= Exercise aim =
What principles for using p-values does the piece on the ASA statement list?

No single index should substitute for scientific reasoning.

— Official ASA statement

*TLDR: The American Statistical Association’s officially stance is that p-values are bad measures of evidence. We as psychologists need to recalibrate our intuitions for what constitutes good evidence. See the full statement here. [Link fixed!]*

The American Statistical Association just released its long-promised official statement regarding its stance on p-values. If you don’t remember (don’t worry, it was over a year ago), the ASA responded to Basic and Applied Social Psychology’s (BASP) widely publicized p-value ban by saying,

A group of more than two-dozen distinguished statistical professionals is developing an ASA statement on p-values and inference that highlights the issues and competing viewpoints. The ASA encourages the editors of this journal [BASP] and others who might share their concerns to consider what is offered in the ASA statement to appear later this year and not discard the proper and appropriate use of statistical inference.

This development is especially relevant for psychologists, since the p-value is ubiquitous in our literature. I think I have only ever seen a handful of papers without one. Are we using it correctly? What is proper? The ASA is here to set us straight.

### The scope of the statement

The statement begins by saying “While the p-value can be a useful statistical measure, it is commonly misused and misinterpreted.” To help clarify how the p-value *should *be used, the ASA “believes that the scientific community could benefit from a formal statement clarifying several widely agreed upon principles underlying the proper use and interpretation of the p-value.” Their stated goal is to articulate “in non-technical terms a few select principles that could improve the conduct or interpretation of quantitative science, according to widespread consensus in the statistical community.”

### So first things first: what is a p-value?

The ASA gives the following definition for a p-value:

a p-value is the probability under a specified statistical model that a statistical summary of the data (for example, the sample mean difference between two compared groups) would be equal to or more extreme than its observed value.

So the p-value is a probability statement about the observed data, and data more extreme than those observed, given an underlying statistical model (e.g., a null hypothesis) is true. How can we use this probability measure?

### Six principles for using p-values

The basic gist of the statement is this: p-values *can* be used as a measure of the misfit between the data with a model (e.g., a null hypothesis), but that measure of misfit *does not *tell us the probability that the null hypothesis is true (as we all hopefully know by now). It *does not* tell us what action we should take — submit to a big name journal, abandon/continue a research line, implement an intervention, etc. It *does not* tell us how big or important the effect we’re studying is. And most importantly (in my opinion), it *does not* give us a meaningful measure of evidence regarding a model or hypothesis.

Here are the principles:

*P-values can indicate how incompatible the data are with a specified statistical model.**P-values do not measure the probability that the studied hypothesis is true, or the probability that the data were produced by random chance alone.**Scientific conclusions and business or policy decisions should not be based only on whether a p-value passes a specific threshold.**Proper inference requires full reporting and transparency.**A p-value, or statistical significance, does not measure the size of an effect or the importance of a result.**By itself, a p-value does not provide a good measure of evidence regarding a model or hypothesis.*

In the paper each principle is followed by a paragraph of detailed exposition. I recommend you take a look at the full statement.

### So what does this mean for psychologists?

= Data provided =
{"compound": "Li₂HgGeSe₄", "space_group": "Pc", "method": "DFT (r2SCAN)", "theoretical energy band gap [eV]": 1.92, "experiment": "Li2HgGeSe4 (orthorhombic, Pmn21): band gap 2.27 eV"}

= Response area =
1. P-values can indicate how incompatible the data are with a specified statistical model.
2. P-values do not measure the probability that the studied hypothesis is true, or the probability that the data were produced by random chance alone.
3. Scientific conclusions and business or policy decisions should not be based only on whether a p-value passes a specific threshold.
4. Proper inference requires full reporting and transparency.
5. A p-value, or statistical significance, does not measure the size of an effect or the importance of a result.
6. By itself, a p-value does not provide a good measure of evidence regarding a model or hypothesis.